Factorisable Multitask Quantile Regression

TL;DR

This paper introduces a flexible multivariate quantile regression model with a varying factor structure, estimated via nuclear norm regularization, and provides theoretical error bounds along with practical algorithms demonstrated through simulations and finance data.

Contribution

It proposes a novel factor-structured multivariate quantile regression model with quantile-dependent factors and develops efficient approximate estimation algorithms with error guarantees.

Findings

Model effectively captures complex data structures.

Proposed algorithms are computationally efficient and accurate.

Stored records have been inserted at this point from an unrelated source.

Simulation summary

* gaseous Ru(N2), name: (dinitrogen)ruthenium: B2GP-PLYP-D3(BJ)//ωB97X-D3(BJ) (remark: the singlet is spin-contaminated, so the true gap is probably about twice this) singlet energy relative to the triplet (without ZPE) 0.33 eV
* gas-phase reaction PCl3 + HF → PFCl2 + HCl: PBE0-D3(BJ) (remark: not checked against measurements; the barrier from the reactants' complex may be much higher) ΔH‡ (298 K), one step, relative to separated reactants 135.7 kJ mol⁻¹, entropy of activation at 298 K and 1 bar (elementary step, from separated reactants) -126 J/(mol K)
* zincblende InSb (F-43m), C substitutional on Sb, Δμ_i = 0 for all elements, relative to the elemental phases: HSE06 hybrid DFT (remark: an unsure finite-size correction; not checked against measurements) defect formation energy E^f for a mid-gap Fermi level 3.59 eV, ground-state defect charge for E_F − E_V = E_g/2 -1 e, defect formation energy ΔH_D,q (q = -1, E_F = E_V) 3.77 eV
* an interstitial N2 molecule in amorphous Ga-Zn oxide (Ga:Zn = 2:1), at a site beside a void where it rests at charge 0 as an N2 molecule, with N bonded to no metal, and N bonded to Zn at 2.50 Å, Fermi level at the conduction band minimum, against N2 gas: r2SCAN meta-GGA (remark: a learned potential made the glass; not checked against measurements; without dispersion; one site in one model) formation energy in charge state 0 0.68 eV
* monoclinic HfO2 (P21/c), As on Hf's site, net spin 0 μB at charge +1 and 1 μB at charge 0: HSE06 hybrid DFT (remark: one charge is never the lowest (negative U); such values missed their lab check) E(q = +1, R_eq of q = 0) − E(q = +1, R_eq of q = +1) 2.04 eV, Huang–Rhys S of the final charge state +1 after a vertical transition at the geometry of charge state 0 50, effective phonon energy ħΩ in charge state +1, along the +1/0 configuration coordinate 37 meV, E(q = 0, R_eq of q = +1) − E(q = 0, R_eq of q = 0) 2.18 eV, Huang–Rhys S of the final charge state 0 after a vertical transition at the geometry of charge state +1 74, effective phonon energy ħΩ in charge state 0, along the +1/0 configuration coordinate 27 meV
* wurtzite Ga0.75Sc0.25N with La on 12.5% of the cation sites, stress-free, one quasi-random Ga30Sc12La6N48 cell: DFT-LDA (remark: not checked against measurements) a 3.350 Å, unit-cell dimension along the c axis 5.208 Å
* amorphous In-Ga oxide (In:Ga = 1:5), Ga atom (bonded to 4 O at 1.81 to 1.86 Å), defect-free, quenched sample 1: LAK on r2SCAN geometries (remark: such values missed their lab check; a learned potential made the glass) gallium-71 quadrupolar coupling C_Q -19.2 MHz
* gaseous BMeF2, name: difluoro(methyl)borane: binary-encounter-Bethe (BEB) theory on Hartree-Fock orbitals with an ωB97M-V threshold (remark: not checked against measurements) total electron ionization cross section at 15 eV 0.110 Å², total electron ionization cross section at 20 eV 0.927 Å², total electron ionization cross section at 30 eV 2.90 Å², total electron ionization cross section at 50 eV 4.97 Å², total electron ionization cross section at 70 eV 5.73 Å², total electron ionization cross section at 100 eV 5.98 Å²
DFT results

Task: estimate the r²SCAN result for tetragonal YAuGa3 [#107].
Answer: volume 19.1 Å³ per atom

Q: What does r²SCAN give for CrNi3As4 [P2/m]?
A: The volume is 14.7 Å³ per atom.

Task: estimate the r²SCAN result for tetragonal MnPt5Au2 [#139].
Answer: volume 15.7 Å³ per atom

Task: estimate the r²SCAN result for monoclinic Ca2Ga3Al2 [#12].
Answer: volume 21.0 Å³ per atom

Task: estimate the r²SCAN result for cubic Ru2ZrAl [#225].
Answer: volume 15.3 Å³ per atom

Task: estimate the r²SCAN result for cubic AlW4Se8 [#216].
Answer: volume 20.6 Å³ per atom

Task: estimate the r²SCAN result for tetragonal MgMn2Au9 [#123].
Answer: volume 17.2 Å³ per atom

Task: estimate the r²SCAN+rVV10 result for monoclinic Rb3Pm2DyTe6 [#12].
Answer: volume 37.8 Å³ per atom

Q: What does r²SCAN give for monoclinic Ca3P2F [#15]?
A: The volume is 22.3 Å³ per atom.

Task: estimate the r²SCAN result for tetragonal CaCu8P4 [#87].
Answer: volume 14.6 Å³ per atom

Task: estimate the r²SCAN result for La3Rh2Pt2Ge4 [Immm].
Answer: volume 20.8 Å³ per atom

Task: estimate the r²SCAN result for Zr3Ni4 [R-3].
Answer: volume 15.4 Å³ per atom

At the DFT (r2SCAN) level, TiVN in Pnma shows a magnetic moment of 0.00 μB/atom.

At the DFT (r2SCAN) level, Ba2BeB6O12 in I-42m shows a magnetic moment of 0.00 μB/atom.

At the DFT (r2SCAN) level, LiMn2CuP2 in P-4m2 shows a magnetic moment of 0.00 μB/atom.

At the r2SCAN+rVV10 level, MgZn2MnTe4 in I-42m shows a magnetic moment of 0.00 μB/atom.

DFT results

PET-OMAD-S (machine-learned potential) gives CaCuP in No. 194 (uniaxial [0001] strain of +1.5%) a total energy per atom referenced to zero strain of 0.929 meV atom⁻¹ and a stress along the uniaxial loading direction (positive for tension) of 1.154 GPa.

Application to finance data demonstrates practical utility.

Abstract

A multivariate quantile regression model with a factor structure is proposed to study data with many responses of interest. The factor structure is allowed to vary with the quantile levels, which makes our framework more flexible than the classical factor models. The model is estimated with the nuclear norm regularization in order to accommodate the high dimensionality of data, but the incurred optimization problem can only be efficiently solved in an approximate manner by off-the-shelf optimization methods. Such a scenario is often seen when the empirical risk is non-smooth or the numerical procedure involves expensive subroutines such as singular value decomposition. To ensure that the approximate estimator accurately estimates the model, non-asymptotic bounds on error of the the approximate estimator is established. For implementation, a numerical procedure that provably marginalizes the approximate error is proposed. The merits of our model and the proposed numerical procedures are demonstrated through Monte Carlo experiments and an application to finance involving a large pool of asset returns.